### Task prompt
In your answer, print each of the records below exactly.

Saved entries:
=== Section Start ===

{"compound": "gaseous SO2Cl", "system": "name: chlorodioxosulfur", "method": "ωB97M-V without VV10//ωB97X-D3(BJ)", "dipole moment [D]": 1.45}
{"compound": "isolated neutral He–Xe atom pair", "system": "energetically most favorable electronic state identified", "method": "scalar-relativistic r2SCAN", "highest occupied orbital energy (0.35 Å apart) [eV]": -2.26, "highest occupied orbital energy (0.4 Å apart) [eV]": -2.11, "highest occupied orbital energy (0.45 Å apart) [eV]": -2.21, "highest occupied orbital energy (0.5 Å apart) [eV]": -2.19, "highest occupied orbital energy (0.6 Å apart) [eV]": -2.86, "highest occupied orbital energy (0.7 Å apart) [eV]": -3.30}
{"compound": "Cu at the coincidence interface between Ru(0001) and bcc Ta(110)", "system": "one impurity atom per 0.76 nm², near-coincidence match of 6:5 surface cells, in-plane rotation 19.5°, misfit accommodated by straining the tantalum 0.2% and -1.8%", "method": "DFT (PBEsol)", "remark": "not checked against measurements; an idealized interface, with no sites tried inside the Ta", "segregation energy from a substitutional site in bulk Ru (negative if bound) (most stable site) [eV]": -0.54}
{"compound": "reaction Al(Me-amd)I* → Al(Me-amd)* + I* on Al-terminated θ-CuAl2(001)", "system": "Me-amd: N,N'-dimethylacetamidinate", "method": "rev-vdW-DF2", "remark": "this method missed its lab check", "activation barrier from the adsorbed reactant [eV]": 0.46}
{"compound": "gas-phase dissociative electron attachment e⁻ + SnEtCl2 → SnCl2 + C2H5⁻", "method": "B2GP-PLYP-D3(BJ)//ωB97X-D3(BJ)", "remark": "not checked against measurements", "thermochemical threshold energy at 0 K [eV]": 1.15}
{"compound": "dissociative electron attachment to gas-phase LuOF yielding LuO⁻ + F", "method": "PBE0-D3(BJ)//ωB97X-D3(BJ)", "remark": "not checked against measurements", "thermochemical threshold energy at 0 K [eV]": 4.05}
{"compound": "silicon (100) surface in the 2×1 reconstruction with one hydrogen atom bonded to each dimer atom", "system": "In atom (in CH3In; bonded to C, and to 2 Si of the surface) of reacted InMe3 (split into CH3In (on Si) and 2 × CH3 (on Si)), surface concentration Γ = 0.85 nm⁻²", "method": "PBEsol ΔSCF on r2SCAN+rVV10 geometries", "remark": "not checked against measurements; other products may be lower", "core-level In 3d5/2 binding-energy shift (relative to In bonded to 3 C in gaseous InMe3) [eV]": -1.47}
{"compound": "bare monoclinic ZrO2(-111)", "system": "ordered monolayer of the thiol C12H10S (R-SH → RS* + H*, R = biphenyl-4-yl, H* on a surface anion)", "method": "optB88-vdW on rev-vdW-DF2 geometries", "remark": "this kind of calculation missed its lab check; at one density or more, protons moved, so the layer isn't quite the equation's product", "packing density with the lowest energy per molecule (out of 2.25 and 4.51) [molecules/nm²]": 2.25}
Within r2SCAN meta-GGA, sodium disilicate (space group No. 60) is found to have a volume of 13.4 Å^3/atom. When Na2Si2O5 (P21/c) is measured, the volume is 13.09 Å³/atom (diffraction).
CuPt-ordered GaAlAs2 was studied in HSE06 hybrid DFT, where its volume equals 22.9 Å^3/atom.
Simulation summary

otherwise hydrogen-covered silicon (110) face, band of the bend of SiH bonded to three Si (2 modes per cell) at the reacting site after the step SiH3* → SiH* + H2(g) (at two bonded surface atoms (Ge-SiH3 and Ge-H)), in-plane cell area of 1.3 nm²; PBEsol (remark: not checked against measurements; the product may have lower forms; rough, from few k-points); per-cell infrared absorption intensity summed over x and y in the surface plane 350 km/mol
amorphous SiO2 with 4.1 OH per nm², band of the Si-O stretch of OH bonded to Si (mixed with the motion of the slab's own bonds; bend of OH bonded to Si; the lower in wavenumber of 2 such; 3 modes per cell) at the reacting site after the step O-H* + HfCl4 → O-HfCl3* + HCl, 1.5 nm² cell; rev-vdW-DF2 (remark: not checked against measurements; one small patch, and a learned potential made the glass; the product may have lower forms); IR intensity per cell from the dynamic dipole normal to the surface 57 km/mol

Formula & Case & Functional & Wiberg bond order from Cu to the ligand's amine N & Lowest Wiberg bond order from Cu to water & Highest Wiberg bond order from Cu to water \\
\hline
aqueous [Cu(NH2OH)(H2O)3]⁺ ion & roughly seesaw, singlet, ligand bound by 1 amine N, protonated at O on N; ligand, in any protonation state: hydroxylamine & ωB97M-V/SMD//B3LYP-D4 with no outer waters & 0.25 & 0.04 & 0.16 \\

=== Section End ===

### Exercise solution
{"compound": "gaseous SO2Cl", "system": "name: chlorodioxosulfur", "method": "ωB97M-V without VV10//ωB97X-D3(BJ)", "dipole moment [D]": 1.45}
{"compound": "isolated neutral He–Xe atom pair", "system": "energetically most favorable electronic state identified", "method": "scalar-relativistic r2SCAN", "highest occupied orbital energy (0.35 Å apart) [eV]": -2.26, "highest occupied orbital energy (0.4 Å apart) [eV]": -2.11, "highest occupied orbital energy (0.45 Å apart) [eV]": -2.21, "highest occupied orbital energy (0.5 Å apart) [eV]": -2.19, "highest occupied orbital energy (0.6 Å apart) [eV]": -2.86, "highest occupied orbital energy (0.7 Å apart) [eV]": -3.30}
{"compound": "Cu at the coincidence interface between Ru(0001) and bcc Ta(110)", "system": "one impurity atom per 0.76 nm², near-coincidence match of 6:5 surface cells, in-plane rotation 19.5°, misfit accommodated by straining the tantalum 0.2% and -1.8%", "method": "DFT (PBEsol)", "remark": "not checked against measurements; an idealized interface, with no sites tried inside the Ta", "segregation energy from a substitutional site in bulk Ru (negative if bound) (most stable site) [eV]": -0.54}
{"compound": "reaction Al(Me-amd)I* → Al(Me-amd)* + I* on Al-terminated θ-CuAl2(001)", "system": "Me-amd: N,N'-dimethylacetamidinate", "method": "rev-vdW-DF2", "remark": "this method missed its lab check", "activation barrier from the adsorbed reactant [eV]": 0.46}
{"compound": "gas-phase dissociative electron attachment e⁻ + SnEtCl2 → SnCl2 + C2H5⁻", "method": "B2GP-PLYP-D3(BJ)//ωB97X-D3(BJ)", "remark": "not checked against measurements", "thermochemical threshold energy at 0 K [eV]": 1.15}
{"compound": "dissociative electron attachment to gas-phase LuOF yielding LuO⁻ + F", "method": "PBE0-D3(BJ)//ωB97X-D3(BJ)", "remark": "not checked against measurements", "thermochemical threshold energy at 0 K [eV]": 4.05}
{"compound": "silicon (100) surface in the 2×1 reconstruction with one hydrogen atom bonded to each dimer atom", "system": "In atom (in CH3In; bonded to C, and to 2 Si of the surface) of reacted InMe3 (split into CH3In (on Si) and 2 × CH3 (on Si)), surface concentration Γ = 0.85 nm⁻²", "method": "PBEsol ΔSCF on r2SCAN+rVV10 geometries", "remark": "not checked against measurements; other products may be lower", "core-level In 3d5/2 binding-energy shift (relative to In bonded to 3 C in gaseous InMe3) [eV]": -1.47}
{"compound": "bare monoclinic ZrO2(-111)", "system": "ordered monolayer of the thiol C12H10S (R-SH → RS* + H*, R = biphenyl-4-yl, H* on a surface anion)", "method": "optB88-vdW on rev-vdW-DF2 geometries", "remark": "this kind of calculation missed its lab check; at one density or more, protons moved, so the layer isn't quite the equation's product", "packing density with the lowest energy per molecule (out of 2.25 and 4.51) [molecules/nm²]": 2.25}
Within r2SCAN meta-GGA, sodium disilicate (space group No. 60) is found to have a volume of 13.4 Å^3/atom. When Na2Si2O5 (P21/c) is measured, the volume is 13.09 Å³/atom (diffraction).
CuPt-ordered GaAlAs2 was studied in HSE06 hybrid DFT, where its volume equals 22.9 Å^3/atom.
Simulation summary

otherwise hydrogen-covered silicon (110) face, band of the bend of SiH bonded to three Si (2 modes per cell) at the reacting site after the step SiH3* → SiH* + H2(g) (at two bonded surface atoms (Ge-SiH3 and Ge-H)), in-plane cell area of 1.3 nm²; PBEsol (remark: not checked against measurements; the product may have lower forms; rough, from few k-points); per-cell infrared absorption intensity summed over x and y in the surface plane 350 km/mol
amorphous SiO2 with 4.1 OH per nm², band of the Si-O stretch of OH bonded to Si (mixed with the motion of the slab's own bonds; bend of OH bonded to Si; the lower in wavenumber of 2 such; 3 modes per cell) at the reacting site after the step O-H* + HfCl4 → O-HfCl3* + HCl, 1.5 nm² cell; rev-vdW-DF2 (remark: not checked against measurements; one small patch, and a learned potential made the glass; the product may have lower forms); IR intensity per cell from the dynamic dipole normal to the surface 57 km/mol

Formula & Case & Functional & Wiberg bond order from Cu to the ligand's amine N & Lowest Wiberg bond order from Cu to water & Highest Wiberg bond order from Cu to water \\
\hline
aqueous [Cu(NH2OH)(H2O)3]⁺ ion & roughly seesaw, singlet, ligand bound by 1 amine N, protonated at O on N; ligand, in any protonation state: hydroxylamine & ωB97M-V/SMD//B3LYP-D4 with no outer waters & 0.25 & 0.04 & 0.16 \\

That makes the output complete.